▶ [REQUIREMENT] Every line from the line containing "Co6FeMn (P4/mmm) was" to the end of the data must appear in the answer exactly as it appears there, and nothing else.

▶ [DATA]
* * * * * * *

First-principles data

ZnCd2MgO4 (Pm) ((100) plane strained biaxially by -0.8%) was studied in PBE+D4, where its hole conductivity effective mass (directional harmonic mean) equals 0.384 m₀.
Within SevenNet-0 (machine-learned potential), LaCsCl4 (R-3m) (at a pressure of 6 GPa) (remark: without LO-TO splitting) is found to have a highest phonon wavenumber at q = 0 (without LO–TO splitting) of 257 cm^-1.
Nb2Fe2CaO9 (Cmc21) was studied in r2SCAN, where its largest on-site spin moment equals 3.990 Bohr magnetons.
Within r2SCAN, Cu3AgNb2 (P3m1) is found to have a ρ_calc of 8.973 g/cm^3, a mean NN distance of 2.671 Å, a lattice parameter a of 2.757 Å, a cell parameter along the c axis of 13.62 Å and an average distance from the Nb site to its 12 nearest neighbors of 2.804 Å.
Within PBE, InLaSrO4 (I4mm) is found to have an electron effective mass m* of 0.37 m₀.
Within PET-OMAD-S (machine-learned potential), PdSe2 (Pa-3) (-0.8% uniaxial strain along [110]) is found to have an average volume per atom of 19.4 Å^3/atom. As measured, unstrained PdSe2 (Pbca) has a volume of 21.20 Å³/atom (diffraction).
Zr2CaBaO6 (Imm2) (-2.25% uniaxial strain parallel to [100]) was studied in PBE, where its lattice parameter a equals 5.784 Å, its lattice constant b equals 8.273 Å, its cell parameter along the c axis equals 5.908 Å, its ρ_calc equals 5.354 g/cm^3, its mean NN distance equals 2.183 Å and its shortest center-to-vertex distance in the O coordination polyhedron equals 2.080 Å.
phosphorus trioxide (Fd-3m) was studied in r2SCAN+D3(BJ), where its average volume per atom equals 16.4 Å^3/atom. As measured, P2O3 (P21/m) has a volume of 16.60 Å³/atom (diffraction).
Within r2SCAN+rVV10, HgZn3Te4 (R3m) (remark: doubtful: it includes the strain energy of another functional's geometry) is found to have an E_form of -0.42 eV per atom.
Within r2SCAN, IrTiSi2 (P21/m) ((001) plane strained biaxially by -1%) is found to have an average volume per atom of 14.1 Å^3/atom.
W2TaTiN4 (P3m1) was studied in r2SCAN, where its electronic DOS in a window of about ±0.2 eV centered on the Fermi energy equals 0.473 states/eV per atom.
LaZn2SbO6 (R-3) was studied in PBEsol, where its average volume per atom equals 13.5 Å^3/atom.
Within PBE, tin (Imma) ((001) biaxial strain, ε∥ = -4.5%, ε⊥ = 0) is found to have an electronic DOS in a window of about ±0.2 eV centered on the Fermi energy of 0.428 states/eV per atom, a Fermi-surface average of vF of 13.19 10⁵ m/s and a mean in-plane stress (negative in compression) of -7.394 GPa.
Al2Ga2As3Sb (Pm) was studied in r2SCAN, where its E_form equals -0.45 eV per atom.
Within PBEsol, rock-salt ScN (Fm-3m) is found to have an electronic DOS in a window of about ±0.2 eV centered on the Fermi energy of 0.029 states/eV per atom, a Voigt–Reuss–Hill shear modulus of 169.3 GPa, a Young's modulus (Voigt–Reuss–Hill average) of 402.6 GPa, a single-crystal elastic constant C11 of 437.5 GPa, a single-crystal elastic constant C12 of 105.0 GPa and a single-crystal elastic constant C44 of 171.4 GPa.
Sn2PbSrO6 (I-42m) was studied in PBE+D3, where its E_form equals -1.74 eV per atom.
Within PBE, RuTiBa2O6 (P4/mmm) (at a pressure of 2 GPa) is found to have an average volume per atom of 13.0 Å^3/atom.
Zr3VN4 (Cmmm) was studied in PET-OMat-S (machine-learned potential), where its lowest optical-branch frequency at the BZ center (negative for an imaginary mode) equals -54.03 cm^-1.
Within PET-OMat-S (machine-learned potential), Ni2CoCu3P3 (Amm2) (remark: without LO-TO splitting) is found to have a highest phonon wavenumber at q = 0 (without LO–TO splitting) of 374 cm^-1.
Within PW91, Ag2ZnGeS4 (I-42m) (remark: doubtful: it includes the strain energy of another functional's geometry) is found to have an E_form of -0.37 eV per atom. Experimentally, Ag2ZnGeS4 (phase not stated) has a formation enthalpy of -449.2 kJ/mol (298 K).
Within PET-OMat-S (machine-learned potential), a sheet of SnSe (-1% biaxial strain in its plane) (remark: without LO-TO splitting) is found to have a highest phonon wavenumber at q = 0 (without LO–TO splitting) of 192 cm^-1.
Within r2SCAN, ScYSi2O7 (C2) ((001) biaxial strain, ε∥ = +3.6%, ε⊥ = 0) is found to have a static dielectric constant κ of 11.9.
Co6FeMn (P4/mmm) was studied in PET-OMat-S (machine-learned potential), where its lowest optical-branch frequency at the BZ center (negative for an imaginary mode) equals 148.7 cm^-1.
Within PW91, Ag2AuSn (Pmm2) (on the lattice of Ag2CuSn) is found to have a calculated E_gap of 0.00 eV.
Within PET-OMat-S (machine-learned potential), VTi3Si8 (Cm) (remark: without LO-TO splitting) is found to have a highest phonon wavenumber at q = 0 (without LO–TO splitting) of 452 cm^-1.
AlIn2SbAs2 (P3m1) was studied in WC (remark: doubtful: it includes the strain energy of another functional's geometry), where its E_form equals -0.18 eV per atom.
GaYN2 (P4/mmm) was studied in SevenNet-0 (machine-learned potential), where its Voigt–Reuss–Hill shear modulus equals 97.75 GPa, its Young's modulus (Voigt–Reuss–Hill average) equals 251.6 GPa, its single-crystal elastic constant C11 equals 313.8 GPa, its single-crystal elastic constant C12 equals 119.1 GPa, its single-crystal elastic constant C13 equals 136.0 GPa and its single-crystal elastic constant C33 equals 369.7 GPa.
GaInCu2O4 (P-3m1) was studied in r2SCAN (remark: doubtful), where its hole conductivity effective mass (directional harmonic mean) equals 3.140 m₀.
GaPS2Se2 (P2/m) was studied in PBEsol, where its calculated E_gap equals 0.00 eV.
berlinite aluminum phosphate ((0001) biaxial strain, ε∥ = +2%, ε⊥ = 0) was studied in LDA, where its electron effective mass m* equals 0.53 m₀.
Within LDA, gamma-lithium phosphate is found to have an average volume per atom of 9.5 Å^3/atom. Experiment gives Li3PO4 (Pnma) a volume of 9.89 Å³/atom (diffraction).
Within HSE06@PBE, GeSnO4 (Cmmm) is found to have a calculated E_gap of 2.76 eV.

* * * * * * *

▶ [TASK ANSWER]
Co6FeMn (P4/mmm) was studied in PET-OMat-S (machine-learned potential), where its lowest optical-branch frequency at the BZ center (negative for an imaginary mode) equals 148.7 cm^-1.
Within PW91, Ag2AuSn (Pmm2) (on the lattice of Ag2CuSn) is found to have a calculated E_gap of 0.00 eV.
Within PET-OMat-S (machine-learned potential), VTi3Si8 (Cm) (remark: without LO-TO splitting) is found to have a highest phonon wavenumber at q = 0 (without LO–TO splitting) of 452 cm^-1.
AlIn2SbAs2 (P3m1) was studied in WC (remark: doubtful: it includes the strain energy of another functional's geometry), where its E_form equals -0.18 eV per atom.
GaYN2 (P4/mmm) was studied in SevenNet-0 (machine-learned potential), where its Voigt–Reuss–Hill shear modulus equals 97.75 GPa, its Young's modulus (Voigt–Reuss–Hill average) equals 251.6 GPa, its single-crystal elastic constant C11 equals 313.8 GPa, its single-crystal elastic constant C12 equals 119.1 GPa, its single-crystal elastic constant C13 equals 136.0 GPa and its single-crystal elastic constant C33 equals 369.7 GPa.
GaInCu2O4 (P-3m1) was studied in r2SCAN (remark: doubtful), where its hole conductivity effective mass (directional harmonic mean) equals 3.140 m₀.
GaPS2Se2 (P2/m) was studied in PBEsol, where its calculated E_gap equals 0.00 eV.
berlinite aluminum phosphate ((0001) biaxial strain, ε∥ = +2%, ε⊥ = 0) was studied in LDA, where its electron effective mass m* equals 0.53 m₀.
Within LDA, gamma-lithium phosphate is found to have an average volume per atom of 9.5 Å^3/atom. Experiment gives Li3PO4 (Pnma) a volume of 9.89 Å³/atom (diffraction).
Within HSE06@PBE, GeSnO4 (Cmmm) is found to have a calculated E_gap of 2.76 eV.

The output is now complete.